“If you think we can't change the world,
it just means you're not one of those who will.”
—Jacques Fresco
THE RESOURCE BASED ECONOMY
MARKET CAPITALISM VS.
A RESOURCE-BASED ECONOMY
Market Based Economy
(Wasteful & Inefficient)
Resource Based Economy
(Conservative & Efficient)
Scarcity
Makes competition imperative; winners, losers, bankruptcy, poverty, corruption, inequality, and social disorder. “We can’t feed the world and we can’t fix our bridges, because we can’t afford it.”
Abundance
Eliminates the competitive imperative, labor-for-income and money.

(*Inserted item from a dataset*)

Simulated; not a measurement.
{"compound": "C3H12BN", "formula": "C3H12BN", "g_per_mol": 72.9, "smiles": "[BH3-][N+](C)(C)C", "crystal": "The start is a measured structure (at 150 K, Simon Aldridge et al., 2009, doi:10.1021/ja807545p; COD 4103911). As it's used here, it's in R3m and is made of molecules, with 1 C3H12BN in a primitive cell.", "method": "Plane-wave PAW DFT in VASP 6.6.1, at 520 eV, without spin–orbit coupling. rev-vdW-DF2 relaxed the crystal, with its cell and in its starting symmetry unless a mode at Γ proved clearly unstable, and the free molecule. r²SCAN-D4, r²SCAN+rVV10 and, in all but the dearest crystals, PBE0-D4 are single points on those structures. The compound is taken to stay this crystal and to evaporate whole: melting, other crystal forms, the loss of a ligand and decomposition weren't calculated, so a value doesn't show that it can be sublimed. Each molecule is in a cube that keeps it over 9 Å from its images, with a dipole correction. The crystal's k-mesh is 3×3×3 for its energies, in a primitive cell of 5.5×5.5×5.5 Å. PBE0's exact exchange is cut off at 7 Å in both phases. No larger or smaller molecule was tried in the vapour. Every method shares rev-vdW-DF2's harmonic vibrations. The crystal has no thermal expansion or disorder, which overstates the entropy of sublimation and the pressure. The gas is ideal, with one conformer and any mirror image. Above its melting point the real pressure is the liquid's, which is lower. The vibrations come from finite differences, the crystal's in a cell of 136 atoms at one k-point, with Phonopy. Imaginary modes count as real, and none as under 8 cm⁻¹. By our own approximation, each group that can turn has a weak further spring, so that its entropy tends to a free rotor's and doesn't grow without limit.", "known_errors": ["In a check against measurements, with results for 106 of its 112 compounds, rev-vdW-DF2 met our marks for enthalpies and temperatures, but missed our mark for changes between like compounds. They're mostly halides, carbonyls, cyclopentadienyls and β-diketonates, with no amide or alkoxide.", "On 65 measured crystals the enthalpy's mean error was 12% in rev-vdW-DF2, 12% in r²SCAN-D4, 18% in r²SCAN+rVV10 and 10% in PBE0-D4, with biases of +7%, +2%, +16% and +2%. Part of that is the measurements', as two of one compound differ by 13% on average, in the 37 that have several. In rev-vdW-DF2 the change between 78 like pairs was off by 12 kJ/mol (70% of its mean size), with the right sign in 32 of the 42 changes of 10 kJ/mol or more.", "On 29, the kelvins at which a measured pressure is reached were off by 8%, 12%, 8% and 12%, in that order of methods, and the pressures by a mean 1.0, 1.7, 1.0 and 1.7 powers of ten. For the 16 metal-organics, hypothetical packings included, log10 of the calculated pressure over the measured one averaged +1.4, +2.1, +0.3 and +2.6, and 9 M(acac)3's entropies of sublimation were 13 to 24% too high, which r²SCAN+rVV10's high enthalpies offset.", "Hypothetical packings were off by 22% in 23 enthalpies and 16% in 6 temperatures, in rev-vdW-DF2. The worst temperature, ZrBr4's, was off by -44%.", "A second DFT program, our DFT code, repeated 44 early crystals' static energies on the same structures. It differed by a mean 1.5% in r²SCAN+rVV10, but was always lower in rev-vdW-DF2: by 4 to 7% for compounds with carbon, and by up to 18% for halides.", "On three small crystals in rev-vdW-DF2, Quantum ESPRESSO differed from VASP by −1 to +4%, and VASP's GW datasets by −9 to +1%, so that functional's values depend on the pseudopotentials.", "In small crystals, 680 eV (six tested) or finer grids (four) moved the static energies by 0.2% at most. Another 3 Å on the least vacuum and the mesh's least repeat (ten) moved them by up to 0.3%, or 2% in SbI3, and a larger cell for the vibrations moved the entropy by up to 5%.", "For a random 30 early molecules of over 35 atoms, a longer search of the gas's shapes, from another seed, gained at most 0.6 kJ/mol (0.3% of the static energy)."], "spin": {"net_unpaired_electrons": "0", "about": "No other spin of the crystal's own molecule was calculated."}, "sublimation": [{"change": "C3H12BN, crystal → C3H12BN, gas", "static_energy_kJ_per_mol": {"rev-vdW-DF2": 74.3, "r²SCAN-D4": 68.2, "r²SCAN+rVV10": 74.6, "PBE0-D4": 65.4, "range": "9.2 kJ/mol, 13% of their mean size"}, "enthalpy_at_298_K_kJ_per_mol": {"rev-vdW-DF2": 68.6, "r²SCAN-D4": 62.5, "r²SCAN+rVV10": 69.0, "PBE0-D4": 59.8, "range": "9.2 kJ/mol, 14% of their mean size"}, "entropy_at_298_K_and_1_bar_J_per_mol_K": 164, "zero_point_change_kJ_per_mol": -4.1}], "vapour_pressure_over_the_crystal": {"°C": [0, 25, 50, 100], "log10_Pa": {"rev-vdW-DF2": [0.5, 1.6, 2.5, 4.0], "r²SCAN-D4": [1.6, 2.6, 3.5, 4.8], "r²SCAN+rVV10": [0.4, 1.5, 2.4, 3.9], "PBE0-D4": [2.1, 3.1, 3.9, 5.2], "range": [1.7, 1.6, 1.5, 1.3]}, "K_at_which_it_is_133_Pa_(1_Torr)": {"rev-vdW-DF2": 313, "r²SCAN-D4": 285, "r²SCAN+rVV10": 315, "PBE0-D4": 273, "range": "42 K, 14% of their mean size"}}, "parts_of_the_first_static_energy_kJ_per_mol": {"parting_the_rigid_molecules_in_rev-vdW-DF2": 75.3, "their_relaxing_in_the_gas_in_rev-vdW-DF2": -1.0, "the_D4_term_of_r²SCAN-D4": 26.2, "the_D4_term_of_PBE0-D4": 42.8}, "in_rev-vdW-DF2": {"mean_bonds_Å": {"measured": {"B–N": 1.617}, "relaxed_crystal": {"B–N": 1.617}, "gas": {"B–N": 1.64}}, "crystal": {"density_g_per_cm3": 0.901, "short_contacts_between_molecules_Å": {"B···H": 2.95, "C···H": 2.94, "H···H": 2.49}, "lowest_optical_modes_at_Γ_cm-1": "38 108 108 208 302 344 344 354 354 435 435 442", "space_group": "R3m", "hall_symbol": "R 3 -2\"", "cell_Å_and_degrees": [8.937, 8.937, 5.832, 90.0, 90.0, 120.0], "fractional_sites": "N 0.0000 0.0000 0.6433; C 0.9097 0.0903 0.5547; B 0.0000 0.0000 0.9206; H 0.5151 0.2576 0.3150; H 0.9102 0.0898 0.3659; H 0.7763 0.0229 0.6187"}, "gas": {"C3H12BN": {"search": "The learned potential OrbMol-v2 relaxed 16 shaken starts, with any groups turned, and no other isomer tried. DFT relaxed the shape that it has in the crystal's start, and the potential's lowest. They ended within 0.3 kJ/mol.", "dipole_D": 4.94, "symmetry_within_0.3_Å": {"symmetry_number": 3}, "lowest_modes_cm-1": "188 284 284 284 328 328 418 423 423 645 832 891", "structure_Å": "N 0.001 0.001 -0.001; C 1.145 -0.555 -0.770; C 0.519 0.864 1.094; C -0.850 0.816 -0.907; B -0.886 -1.225 0.635; H -0.121 -1.840 1.360; H -1.796 -0.688 1.245; H -1.270 -1.879 -0.320; H 1.748 0.260 -1.202; H 1.757 -1.162 -0.093; H 0.749 -1.197 -1.566; H 1.135 0.248 1.760; H 1.117 1.692 0.679; H -0.334 1.258 1.659; H -1.694 1.211 -0.330; H -0.265 1.644 -1.340; H -1.234 0.166 -1.702"}}}, "run_times": ["r²SCAN single point on a molecule, to choose its spin, in VASP (17 atoms): 76 s on 16 vCPUs (AMD EPYC).", "rev-vdW-DF2 relaxation of a crystal and its cell in VASP (17 atoms): 56 s on 16 vCPUs (AMD EPYC).", "rev-vdW-DF2 force constants of a crystal by finite differences in VASP (136 atoms): 703 s on 16 vCPUs (AMD EPYC).", "phonons and free energies from the force constants, in Phonopy (17 atoms): 3 s on 4 vCPUs (AMD EPYC).", "single points on a crystal, up to r²SCAN+rVV10, in VASP (17 atoms): 32 s on 16 vCPUs (AMD EPYC).", "single points on a crystal, up to PBE0, in VASP (17 atoms): 88 s on 16 vCPUs (AMD EPYC).", "rev-vdW-DF2 single point on a molecule in its crystal's shape, in VASP (17 atoms): 57 s on 16 vCPUs (AMD EPYC).", "a search of a molecule's shapes, with the learned potential OrbMol-v2 (17 atoms): 17 s on 8 vCPUs (AMD EPYC).", "rev-vdW-DF2 relaxation of a molecule in VASP, 2 runs (17 atoms): 121 to 168 s each on 16 vCPUs (AMD EPYC).", "rev-vdW-DF2 force constants of a molecule by finite differences in VASP (17 atoms): 847 s on 16 vCPUs (AMD EPYC).", "single points on a molecule, up to r²SCAN+rVV10, in VASP (17 atoms): 183 s on 16 vCPUs (AMD EPYC).", "single points on a molecule, up to PBE0, in VASP (17 atoms): 105 s on 16 vCPUs (AMD EPYC)."]}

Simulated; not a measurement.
{"formula": "Ca6Ge5N2", "space_group": "Pmmn", "property": "orbital make-up of the electronic states", "method": {"name": "r²SCAN, with Löwdin's projections of the states", "program": "our DFT code", "known_error": "In our tests on 61 crystals, our DFT code and VASP agreed within 0.05 eV on a centre and 1 point on a share nine times in ten, but another choice of orbitals often changes a share by 10 to 60% of itself, and typically moves a centre by 0.1 eV, or by 0.3 for an early metal's d and 0.7 for a metal's p."}, "notes": ["Our DFT code projects the states on free atoms' orbitals, made orthogonal by Löwdin's method, and our own script averages over energy, so counts and shares are approximate.", "A shell's centre is the mean energy of the middle 80% of its filled states, over all its element's atoms, and its marks are the means around their 10% and 90% points. Its count includes its share of the bonds, so a formally empty shell has one too.", "What a shell has below the lowest energy that is counted, as in the 2s bands of N, O and F, is left out, so its count can be short.", "Energies are from the Fermi level, and states are counted down to −12 eV, or −17 for Ge 4s. A shell may have gaps between its marks, so its centre is a mean and needn't be a level. Weight in a distant band can pull a mark far out, and the centre too.", "Densities of states are of both spins, and are converged to about 5%, except beside narrow peaks and in dips. Those at the Fermi level are averaged over about 0.1 eV, so beside a steep edge they take in its tail.", "The rest of the states lies in shells that aren't named, such as most elements' outer s, or in no orbital, as between the atoms. Most metals' empty p shells aren't projected on, so their neighbours' counts and shares take in part of that weight.", "The empty d shell of Ca is projected on for the shares, and not for the counts.", "The d shell of Ca is wide enough to take in part of the neighbours' states, so its weight at the Fermi level can be too high."], "structure": {"origin_choice": 2, "cell": {"a": 3.844, "b": 17.056, "c": 8.586}, "sites": [["Ca", "2a", 0.25, 0.25, 0.2345], ["Ca", "2b", 0.25, 0.75, 0.1678], ["Ca", "4e", 0.25, 0.0657, 0.885], ["Ca", "4e", 0.25, 0.6098, 0.4579], ["Ge", "2a", 0.25, 0.25, 0.5697], ["Ge", "4e", 0.25, 0.0538, 0.2673], ["Ge", "4e", 0.25, 0.6211, 0.8611], ["N", "4e", 0.25, 0.1639, 0.7075]], "relaxed_in": "r²SCAN", "starting_structure": "a guess, made by putting other elements into another crystal's structure, and relaxing or resizing it with learned potentials"}, "values": {"filled_shells": {"Ge 4s": {"electrons_per_atom": 1.5, "centre_eV": -8.45, "lower_mark_eV": -11.5, "upper_mark_eV": -4.5}, "Ge 4p": {"electrons_per_atom": 3.3, "centre_eV": -2.59, "lower_mark_eV": -6.1, "upper_mark_eV": -0.9}, "N 2p": {"electrons_per_atom": 4.6, "centre_eV": -3.2, "lower_mark_eV": -5.3, "upper_mark_eV": -1.8}}, "states_at_the_fermi_level_per_eV_per_atom": 0.11, "mean_states_per_eV_per_atom_in_ranges_from_the_fermi_level": {"−1.5 to 0 eV": 0.28, "−0.3 to 0 eV": 0.11, "0 to 0.3 eV": 0.12, "0 to 1.5 eV": 0.31}, "shares_at_the_fermi_level_percent": {"Ge 4p": 48, "Ca 3d": 40, "N 2p": 7, "Ge 4s": 1, "the rest": 4}, "states_at_the_fermi_level_per_eV_per_atom_of_its_element": {"Ca 3d": 0.093, "Ge 4s": 0.003, "Ge 4p": 0.14, "N 2p": 0.049}}, "ground_state": {"method": "r²SCAN", "program": "our DFT code", "energy_above_hull_meV_per_atom": 10, "magnetic_order": "none"}, "notes_on_the_results": {"notes": ["Within 1.5 eV of the Fermi level the density of states, per eV and atom and averaged over about 0.1 eV, is highest (0.47) at the lower end of that range. Within 1.5 eV of the Fermi level it is lowest (0.11) at −0.05 eV."]}, "run_times": {"this_property": ["Our DFT code, r²SCAN single point with density of states, 2 runs (26 atoms, 108 k-points, 544-point k-mesh for the density of states): 73 s to 3.1 min each on 16 vCPUs.", "Of these, the runs added for the analysis of the shells (methods run: r²SCAN) used 49 vCPU-minutes.", "Of these, the runs added for the analysis of the Fermi level (methods run: r²SCAN) used 19 vCPU-minutes.", "A calculation may also rest on runs that weren't added for it."]}}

Abundance is created through automation, and choices are based on planetary resource capacity instead of the market.
Competition
Wastes human resources, reduces Innovation via secrecy, intellectual property, redundant operations, ownership laws and legal disputes.
Collaboration
Enhances innovation and production efficiency through cooperation, open source, shared knowledge, shared resources and integrated operations.
Inequality
Lower life expectancy, literacy, social mobility and trust. Higher homicide, imprisonment, teen birth, obesity, mental illness, infant mortality, and all forms of addiction.
Equality
A much more equal society that sets every person free to pursue their own fulfillment, unburdened by debt, oppression, financial failure or class discrimination.
Continuous-Growth
Economic growth is imperative due to the continuous depletion of the money supply to debt ratio.
Steady-State
Earth’s resource capacity sets RBE utilization rates, thus incentivizing innovation, efficiency and sustainability.
Consumption
Mind numbing advertising has driven U.S. consumption to irresponsible rates that are five times planetary capacity.
Preservation
Consumerism is antithetical to the RBE. Controlled use of resources and sharing is the key to abundance.
Labor for Money
A working class is mandatory to create money through loans from a bank.
Automation
Eliminates labor for money. Work is voluntary except when necessary. Work becomes fulfillment to those so driven.
Property
Ownership is the key tenet of capitalism. It enables unearned income which is the primary instrument of inequality.
Access
Transportation, housing, recreational, etc. “Shared access” will become the preferred norm over the “burden of ownership.”
Obsolescence
A hidden but necessary defect for consumerism. Great for business, but not great for the planet.
Optimization
Longer lifecycles, higher upgradeability, higher quality and efficient recycling work together to minimize waste.
Globalization
The average dinner ingredients travel thousands of miles. This is extremely inefficient and would not be affordable if externality costs were included.
Localization
Food and goods produced locally to maximize efficiency and minimize waste. Examples –local vertical farming, 3D printing, recycling & upcycling.